Problem to solve -> Please set down only the lines between the line containing "4.601 μB | - |" and the end of the records, inclusive, exactly as they stand.

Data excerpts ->
Calculated properties

| crystal | symmetry | case | method | remark | result |
|---|---|---|---|---|---|
| lithium copper niobium sulfide LiCu2NbS4 | P3_1 | - | r²SCAN | - | calculated energy gap 1.9 eV |
| HfZr2P | P42/n | (100) surface | r²SCAN | - | workfunction 3.4 eV |
| cesium platinum germanide Cs2PtGe2 | P-1 | compare: mixture | PBEsol against the same mixture relaxed again | - | formation energy with respect to competing phases (PBEsol) 89 meV per atom |
| V5B2HSe | I4/mcm | - | r²SCAN | - | calculated energy gap 0.0 eV |
| HoIr2P2 | I4/mmm | - | r²SCAN | 4f moments left out | magnetic moment 0.0 μB/atom |
| scandium indium oxide ScIn3O6 | Ia-3 | - | HSE | - | calculated smallest direct band-gap energy E_g,dir 3.63 eV; crystal density 6.31 g/cm^3; energy relative to competing phases 26 meV per atom |
| Li2GaRhTi2O8 | P43212 | (100) surface | r²SCAN | - | energy of adsorption of NH3 at a metal or metalloid ion site -1.66 eV |
| Hf2Ru intermetallic | P-3m1 | (10-10) facet | GGA-PBEsol | perhaps lowered by a distortion | surface formation energy 1.9 J/m^2 |
| palladium hafnium sulfide PdHfS2 | P3m1 | - | G0W0 with spin-orbit coupling | - | calculated energy gap 1.1 eV |
| BeB2C2 | Pmmn | - | G₀W₀@r²SCAN | - | lowest direct QP gap from one-shot GW starting from r2SCAN 1.80 eV; difference between the direct and fundamental band gaps (G0W0 from r2SCAN) 0.45 eV |
| Zr2Co3Al | P4332 | - | r²SCAN | - | bulk modulus B_0 134 GPa |
| copper niobium oxide Cu3Nb7O19 | R-3c | - | r²SCAN+U | - | enthalpy of formation -2.6 eV per atom |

| crystal | symmetry | system | theory | result | lab value |
|---|---|---|---|---|---|
| Pu3Al | P4mm | aluminum-site tin, sublattice concentration 1/8 | r²SCAN | density of states within about 0.4 eV of the Fermi level 1.519 states/eV per atom; spin polarisation near the Fermi level 1.21 %; net spin moment of the cell 0.371 μB; largest spin moment on one atom 4.601 μB | - |
| Ag5Se4 | I4/m | - | PBEsol | density of states within about 0.4 eV of the Fermi level 0.464 states/eV per atom | - |
| Zr2RuGa3 | P63/mmc | - | HSE06 | density of states within about 0.4 eV of the Fermi level 0.524 states/eV per atom | - |
| NaCl-type PuSb | - | - | r²SCAN | density of states within about 0.4 eV of the Fermi level 1.868 states/eV per atom; spin polarisation near the Fermi level 92.01 %; largest spin moment on one atom 4.984 μB | ordered moment 0.63 μB (for Pu) |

spinel zinc thiochromite
functional: revPBE
V/N: 18.4 Å³ per atom
experimental value: volume 17.78 Å³/atom (diffraction)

First-principles data

| Formula | Method | Average segregation energy per defect [eV] | GB energy [J/m2] | Volume expansion per unit boundary area [angstrom] |
|---|---|---|---|---|
| Σ17(223) grain boundary in Cu with substitutional S at the tight site | PET-MAD (a learned potential) | -0.0142 | 0.704 | 0.759 |
| Σ5(310) boundary in Co with S segregated interstitially at both position 1 and position 3 | PET-OMATPES (a learned potential) | -1.99 | -1.82 | 1.09 |
| Ru (101̄5) GB with S at both interstitial site 3 and the large-volume substitutional site | PET-MAD (a learned potential) | -0.981 | 0.724 | 0.943 |
| (314̄0) grain boundary in Ru with C at interstitial site 2 and vacancies at both the expanded site and the compressed site | PET-MAD (a learned potential) | -0.827 | 2.33 | 0.710 |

DFT results

crystal; symmetry; method; maximum local magnetic moment [μ_B]; saturation magnetization [T]; modulus of the electron spin polarization P(E_F) [%]; energy advantage of parallel spin alignment over the best alternative arrangement [meV per magnetic atom]
Mn₄CoSb₂; I4/mcm, tetragonal; r²SCAN; 3.64; 1.51; 3; 46.7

Answer space ->
| Pu3Al | P4mm | aluminum-site tin, sublattice concentration 1/8 | r²SCAN | density of states within about 0.4 eV of the Fermi level 1.519 states/eV per atom; spin polarisation near the Fermi level 1.21 %; net spin moment of the cell 0.371 μB; largest spin moment on one atom 4.601 μB | - |
| Ag5Se4 | I4/m | - | PBEsol | density of states within about 0.4 eV of the Fermi level 0.464 states/eV per atom | - |
| Zr2RuGa3 | P63/mmc | - | HSE06 | density of states within about 0.4 eV of the Fermi level 0.524 states/eV per atom | - |
| NaCl-type PuSb | - | - | r²SCAN | density of states within about 0.4 eV of the Fermi level 1.868 states/eV per atom; spin polarisation near the Fermi level 92.01 %; largest spin moment on one atom 4.984 μB | ordered moment 0.63 μB (for Pu) |

spinel zinc thiochromite
functional: revPBE
V/N: 18.4 Å³ per atom
experimental value: volume 17.78 Å³/atom (diffraction)

First-principles data

| Formula | Method | Average segregation energy per defect [eV] | GB energy [J/m2] | Volume expansion per unit boundary area [angstrom] |
|---|---|---|---|---|
| Σ17(223) grain boundary in Cu with substitutional S at the tight site | PET-MAD (a learned potential) | -0.0142 | 0.704 | 0.759 |
| Σ5(310) boundary in Co with S segregated interstitially at both position 1 and position 3 | PET-OMATPES (a learned potential) | -1.99 | -1.82 | 1.09 |
| Ru (101̄5) GB with S at both interstitial site 3 and the large-volume substitutional site | PET-MAD (a learned potential) | -0.981 | 0.724 | 0.943 |
| (314̄0) grain boundary in Ru with C at interstitial site 2 and vacancies at both the expanded site and the compressed site | PET-MAD (a learned potential) | -0.827 | 2.33 | 0.710 |

DFT results

crystal; symmetry; method; maximum local magnetic moment [μ_B]; saturation magnetization [T]; modulus of the electron spin polarization P(E_F) [%]; energy advantage of parallel spin alignment over the best alternative arrangement [meV per magnetic atom]
Mn₄CoSb₂; I4/mcm, tetragonal; r²SCAN; 3.64; 1.51; 3; 46.7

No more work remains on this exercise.